Turkish lira extends further losses on inflation worries

Caught between the political crisis and a falling currency

ISTANBUL - Turkey's embattled lira currency extended recent losses on Monday after accelerating inflation stoked concerns about the emerging economy as Prime Minister Recep Tayyip Erdogan battles a political crisis.
By 1:00 pm (1100 GMT), the lira was down 0.13 percent against the dollar at 2.26 lira, and off 0.18 percent at 3.06 lira.
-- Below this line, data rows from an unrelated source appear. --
Task: estimate the ML-r²SCAN+rVV10 with HSE06 band edges result for the BaO-terminated cubic perovskite-type BaZrO3(001)–W(110) interface.
Answer: n-type barrier height 0.88 eV

Q: What does ML-r²SCAN+rVV10 with HSE06 band edges give for the bixbyite-type Y2O3(110)–Ir(001) interface?
A: The n-type barrier height is 2.71 eV.

Task: estimate the ML-r²SCAN+rVV10 with HSE06 band edges result for the orthorhombic perovskite-type CaTiO3(001)–CuZn(110) interface.
Answer: n-type barrier height 0.27 eV

Task: estimate the ML-r²SCAN+rVV10 with HSE06 band edges result for Be(0001) on CaF2(110) (fluorite structure).
Answer: n-type barrier height 4.43 eV

Q: What does ML-r²SCAN+rVV10 with HSE06 band edges give for the Sr-terminated orthorhombic perovskite-type SrZrO3(010)–Cu(001) interface?
A: The n-type barrier height is 1.88 eV.

Q: What does ML-r²SCAN+rVV10 with HSE06 band edges give for the berlinite-type GaPO4(01−12)–Mo(110) interface?
A: The n-type barrier height is 2.47 eV.

Task: estimate the ML-r²SCAN+rVV10 with HSE06 band edges result for the TiO2(101) (anatase type)–Pd(111) interface.
Answer: n-type barrier height 0.46 eV

Task: estimate the ML-r²SCAN+rVV10 with HSE06 band edges result for the wurtzite-type BeO(10−10)–Pb(001) interface.
Answer: n-type barrier height 5.03 eV

Q: What does ML-r²SCAN+rVV10 with HSE06 band edges give for the orthorhombic perovskite-type LaGaO3(100)–Ni(111) interface?
A: The n-type barrier height is 2.10 eV.

Task: estimate the ML-r²SCAN+rVV10 with HSE06 band edges result for Cu(111) on SrF2(110) (fluorite structure).
Answer: n-type barrier height 4.25 eV

Task: estimate the ML-r²SCAN+rVV10 with HSE06 band edges result for the cubic perovskite-type KTaO3(110)–Cr(110) interface.
Answer: n-type barrier height -0.35 eV

Task: estimate the ML-r²SCAN+rVV10 with HSE06 band edges result for the C(001) (diamond type)–CuAu(101) interface.
Answer: n-type barrier height 4.48 eV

The Istanbul stock exchange was up 0.07 percent at 61,900.22.
The Turkish statistics office (TUIK) said on Monday that consumer prices rose 1.72 percent in January, more than the market estimate of 1.61 percent, with annual inflation at 7.48 percent.
The lira has fallen by about 30 percent against the dollar and the euro since the start of 2013, including by around 10 percent since mid-December.
This is due to the US Federal Reserve reducing stimulus measures, hitting many emerging markets, but also to a political crisis in Turkey sparked by a corruption scandal in December.
The central bank responded last week by raising interest rates, including by more than doubling its pivotal one-week repo rate, but a rally in the lira soon fizzled out.
This set it on collision course with Erdogan, who warned that a rate rise would hit growth, and whose response to the graft scandal -- sacking hundreds of police and prosecutors -- has unsettled markets.
Erdogan, facing key local elections on March 30, said last week he was preparing to announce a package of new policies to boost the Turkish economy, for which many economists have cut their growth forecasts.